Yesterday we had the time to indulge one of our favorite weekend activities and we went out sightseeing. We hadn't been to Alton - the "Most Haunted City in Illinois" - yet, so we drove the scenic Great River Road past St. Louis to check out the haints and antique stores. Very pretty town! It's one of those historic river towns that used to be inhabited by river barons, sitting high on a curving bluff overlooking the confluence of the Mississippi and Missouri rivers.

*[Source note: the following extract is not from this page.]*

| Material | Bandgap (eV) |
|---|---|
| BaGe2 | 1.0 |
| Cu2BaGeSe4 | 1.88 |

We drove along the brick paved streets admiring the magnificent old brick mansions and Queen Annes, restored to the colorful pallette that gave them the nickname "Painted Ladies." I'm sorry we were just a couple of weeks too late to see the trees in their full autumn colors, but they're already putting up the Christmas wreaths and the community Christmas tree ... and it was cold enough with the wind blowing off the rivers to seem timely.

We didn't see any ghosts, but we did stumble across the naturally mummified corpse of a human being, curled into a fetal ball around a chunk of wood planking and displayed in a three foot square glass box. It was unceremoniously piled on top of a bunch of dusty junk in the back warrens of an antique emporium, and I almost bypassed it as a weird statue. But on closer inspection we both decided it looked like an authentic desiccated dead guy. We also decided that it was grisly, disturbing and illegal. At least I'm pretty sure it's against the law to sell dead people in glass boxes ... and if it isn't, it should be.

The owner of the emporium chuckled in that "wink wink" way and said, "Oh that's not a real dead guy. It just looks like one." Ev replied that he was doing a damn good imitation of a dead guy and we left. It's been bothering me ever since, and I keep wondering if I ought to tell someone ... then I wonder who I'd tell.

We didn't buy the dead guy to decorate our foyer, although I'm reasonably sure he'll decorate the nether reaches of my brain for quite some time and we'll probably meet again in the middle of the night when I've eaten something that doesn't agree with me and I'm sleeping fitfully.

We also saw the worst name for a daycare center and the best name for a bar ever. The daycare center was called "Leonard Bo-Peep's," and although the other sign was on the front of a manufacturing plant in East St. Louis it just cried out for neon. I mean, really, wouldn't you go out of your way to stop in for a couple of drinks and a game of pool -- or something -- at the "St. Louis Screw and Bolt" ???